Two US senators have issued a formal draft of a controversial bill that would give courts the power to order companies like Apple to help authorities break into encrypted devices or communications.
The bill comes as the US Justice Department has redoubled its efforts to use the courts to force Apple to unlock encrypted iPhones.
Senators Richard Burr and Dianne Feinstein, the Senate intelligence committee's Republican chair and leading Democrat, said in a statement they intended now to "solicit input from the public and key stakeholders before formally introducing the bill".
"I am hopeful that this draft will start a meaningful and inclusive debate on the role of encryption and its place within the rule of law," Burr said.
"Based on initial feedback, I am confident that the discussion has begun."
The new discussion draft does not require manufacturers or communications companies to process, transmit or store data in any particular format.
Instead, it requires companies, upon receipt of a court order, to turn over to the government "data in an intelligible format" even if encryption has rendered that data inaccessible to anyone other than the owner.
Cases where a court can issue an order include crimes that caused or could cause death or serious injury, that involve drug offences, child victims, in addition to foreign intelligence operations.

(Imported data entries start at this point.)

Simulation summary

Q: What does optB86b-vdW give for an antiparallel bilayer of H-WTe2 on H-MoTe2 midway between AbA BaB and AbA CbC stacking (atomic planes listed from the bottom, A/B/C for anions, layers strained to share one in-plane unit cell) (remark: not checked against measurements)?
A: The potential step (top vacuum minus bottom vacuum) is 37.2 mV.

Task: estimate the RPBE result for interstitial O at the Σ11 (113)[1-10] STGB in CaF2-type NiSi2 (A = 0.72 nm² per solute) (remark: not checked against measurements).
Answer: Rice-Wang ΔW_sep per solute, most favorable free-surface site on either side of the fracture (< 0 embrittling) -0.67 eV

Task: estimate the HSE06-D3//r2SCAN+rVV10 result for AlCl3 adsorbed on Si-CH3-terminated a-SiO2 (4.1 Si-CH3 nm⁻²) (molecularly adsorbed at 0.69 per nm²) (remark: not checked against measurements; one small patch, and a learned potential made the glass; counts from the monomer, though the vapour can be largely dimers).
Answer: adsorbate binding energy Eb (more negative = stronger binding) -1.41 eV

Q: What does LAK on r2SCAN geometries give for an O atom (bonded to 1 In, 1 Ga and 1 Zn at 1.84 to 2.08 Å) in low-density amorphous InGaZnO4 (5.24 g/cm³) (undefected host, quenched structure no. 6) (remark: such values missed their lab check; a learned potential made the glass)?
A: The ¹⁷O quadrupolar coupling constant C_Q is 4.42 MHz.

Q: What does r2SCAN+rVV10 give for the reaction SiH4(g) → SiH3* + H* (dissociative adsorption; SiH3 goes to the Si atom and H to the Ge atom) at the two atoms of one dimer (bare Si and bare Ge) on clean, fully strained Si0.5Ge0.5(001)-2×1, lattice-matched in plane to Si (strain −2.0%) (surface supercell of 2.36 nm²) (remark: not checked against measurements; one random arrangement of the alloy)?
A: The adsorption energy before reaction (negative if bound) is -0.35 eV and the E(product) − E(separated reactants) is -1.89 eV.

Q: What does r2SCAN + T-matrix and Boltzmann transport give for the Al(Si) defect in diamond cubic Si (q = -1, defect density 1×10²⁰ cm⁻³, without phonon-carrier scattering) (remark: this method missed its lab check on dopants that give free carriers)?
A: The mean inverse phonon lifetime at 1 THz from the defect mass difference alone is 4.1e-05 ns⁻¹, the mean inverse phonon lifetime at 1.5 THz from the defect mass difference alone is 0.00022 ns⁻¹, the mean inverse phonon lifetime at 2 THz from the defect mass difference alone is 0.00076 ns⁻¹, the mean inverse phonon lifetime at 3 THz from the defect mass difference alone is 0.0061 ns⁻¹, the mean inverse phonon lifetime at 4 THz from the defect mass difference alone is 0.042 ns⁻¹ and the mean inverse phonon lifetime at 6 THz from the defect mass difference alone is 0.087 ns⁻¹.

Q: What does r2SCAN on r2SCAN+rVV10 geometries give for a C atom (in C5H5Mg; bonded to H, 2 C and Mg; one of 5 alike) of reacted MgCp2 (split into C5H5Mg (on Ni) and C5H5 (on Ni and Si)) on bare NiSi(010), in the setting Pnma, whose b is the shortest axis (coverage 0.89 per nm²) (remark: the thin slab distorts; the surface is metastable, as it has a lower form; other products may be lower)?
A: The C Bader charge (ground state) is -0.21 e and the peak-to-peak variation of the initial-state carbon 1s shift among like atoms is 0.06 eV.

Q: What does r2SCAN+rVV10 give for HfI4 adsorbed on a full inhibitor layer of (dimethylamino)trimethylsilane (bound by SiMe3(NMe2) → SiC5H14N* + ½ H2; 1.9 per nm²), less one molecule per cell, on Ru (0001), bare (supercell area of 1.57 nm²)?
A: The shortest distance from the molecule's I to the surface's Ru is 2.71 angstrom, the shortest distance from the molecule's Hf to the surface's Ru is 2.46 angstrom, the precursor Hf height above the top non-hydrogen atom of the undisturbed layer is -2.5 angstrom and the Bader charge of the adsorbate is -0.05 e.

Q: What does HSE06-D3(BJ)//r2SCAN+rVV10 give for the reaction MoCl5 → MoCl4* + Cl* at a full inhibitor layer of bis(dimethylamino)dimethylsilane (bound by SiMe2(NMe2)2 + H* → SiC4H12N* + C2H7N; 1.7 per nm²) on amorphous HfO2 with 6.7×10¹⁴ OH/cm² (supercell area of 1.19 nm²) (remark: not checked against measurements; a higher saddle may lie on the way; an unconfirmed saddle; its electronic state is in doubt; one patch of a glass that a learned potential made)?
A: The Ea from the adsorbed state is 0.32 eV.

Task: estimate the harmonic transition-state theory on optB88-vdW//rev-vdW-DF2 result for the reaction cyclo[CH2CH2CH2CH2CHCH]* → cyclo[CH2CH2CH2CHCHCH]* + H* on N/Ti-terminated TiN(100) (remark: the same calculation in rev-vdW-DF2 missed its lab check on barriers).
Answer: decadic logarithm of the forward rate coefficient in s⁻¹ at 200 °C -0.3, decadic logarithm of the forward rate coefficient in s⁻¹ at 300 °C 1.8, decadic logarithm of the forward rate coefficient in s⁻¹ at 400 °C 3.4, common logarithm of the rate constant of the back reaction in s⁻¹ per site, at 300 °C and unit coverages 5.6 and log10 of the reactive uptake coefficient per gas-surface collision at T = 300 °C -7.9

Q: What does r2SCAN on r2SCAN+rVV10 geometries give for a C atom (bonded to 2 H, C and Zn) of intact adsorbed ZnEt2 on Mo(110)-(2×1) with 0.5 ML of O in threefold hollow sites (0.89 nm⁻² coverage) (remark: at best metastable, as a reacted form is lower)?
A: The C Bader charge (ground state) is -0.28 e, the q_Bader(C) with the core hole (hole charge included) is -1.14 e and the number of electrons gained by the adsorbate on core-hole formation from Bader analysis, which overestimates the charge transfer is 0.53.

Q: What does RPBE give for Co substituting for Al at the (211) twin boundary in θ-CuAl2 (1.36 solute atoms/nm²) (remark: not checked against measurements; may include another fault beside the boundary)?
A: The ΔE_seg, most stable site, referenced to the like site in bulk CuAl2 (negative for binding) is -0.87 eV.

Task: estimate the DFT-LDA result for layered hexagonal (held flat) AlN with Mg on 8.33% of the cation sites and Zr on 8.33% of the cation sites (stress-free, one quasi-random Al40Mg4Zr4N48 cell) (remark: the same calculation in HSE06 missed its lab check).
Answer: computed electronic band gap (counting any defect levels) 1.9 eV

Task: estimate the r2SCAN on r2SCAN+rVV10 geometries result for a C atom (in CO; bonded to O, and to 3 Cu of the surface) of the adsorbed product of the step Mo(CO)6 → Mo(CO)5* + CO* on bare Cu(111) (coverage 1.14 per nm²) (remark: the product may have lower forms).
Answer: C Bader charge (ground state) 0.72 e, q_Bader(C) with the core hole (hole charge included) 0.03 e and number of electrons gained by the adsorbate on core-hole formation from Bader analysis, which overestimates the charge transfer 1.17

Q: What does r2SCAN+rVV10 give for the reaction O-[C6H15Si]* + MoO2Cl2 → O-MoOCl2(O[C6H15Si])* at a full inhibitor layer of butyl(dimethylamino)dimethylsilane (bound by SiMe2(nBu)(NMe2) + H* → SiC6H15* + C2H7N; 2.7 per nm²) on amorphous Al2O3 with 7.2×10¹⁴ OH/cm² (supercell area of 1.11 nm²) (remark: an unconfirmed saddle; one patch of a glass that a learned potential made; the slab has a lower form)?
A: The shorter reacting Si-O distance at the transition state is 1.65 angstrom, the longer reacting Si-O distance at the transition state is 3.16 angstrom and the d(Mo–O) of the reacting pair at the TS is 2.89 angstrom.

Task: estimate the harmonic transition-state theory on rev-vdW-DF2 result for AlH(CH2CHCH2)* → Al(CH2CHCH2)* + H* on Al/Ir-terminated IrAl(110) (remark: this method missed its lab check on barriers).
Answer: decadic logarithm of the forward rate coefficient in s⁻¹ at 200 °C 11.7, decadic logarithm of the forward rate coefficient in s⁻¹ at 300 °C 11.9, decadic logarithm of the forward rate coefficient in s⁻¹ at 400 °C 12.1 and common logarithm of the rate constant of the back reaction in s⁻¹ per site, at 300 °C and unit coverages 10.0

Companies must ensure their products are "capable of complying", the bill states. Critics say that amounts to a ban on strong encryption.
The proposal arrives just days after an earlier draft leaked online and drew fire from security researchers and civil liberties advocates who warned it would undermine internet security and expose personal data to hackers.
Those same groups on Wednesday said the new draft is little different from the leaked version.
Electronic Frontiers Foundation staff attorney Andrew Crocker said changes in the new discussion draft were minimal and the bill still threatened internet security because companies would only be able to comply by weakening encryption in all their products.
The proposed legislation, which is expected to continue facing strong opposition from the technology sector and privacy advocates, faces an uphill battle in a gridlocked Congress.
"This flawed bill would leave Americans more vulnerable to stalkers, identity thieves, foreign hackers and criminals," said Democratic Senator Ron Wyden in a statement.
The proposal comes after the US Justice Department recently unlocked an encrypted iPhone used by one of the San Bernardino shooters and dropped its legal case against Apple, ending a high-stakes legal battle.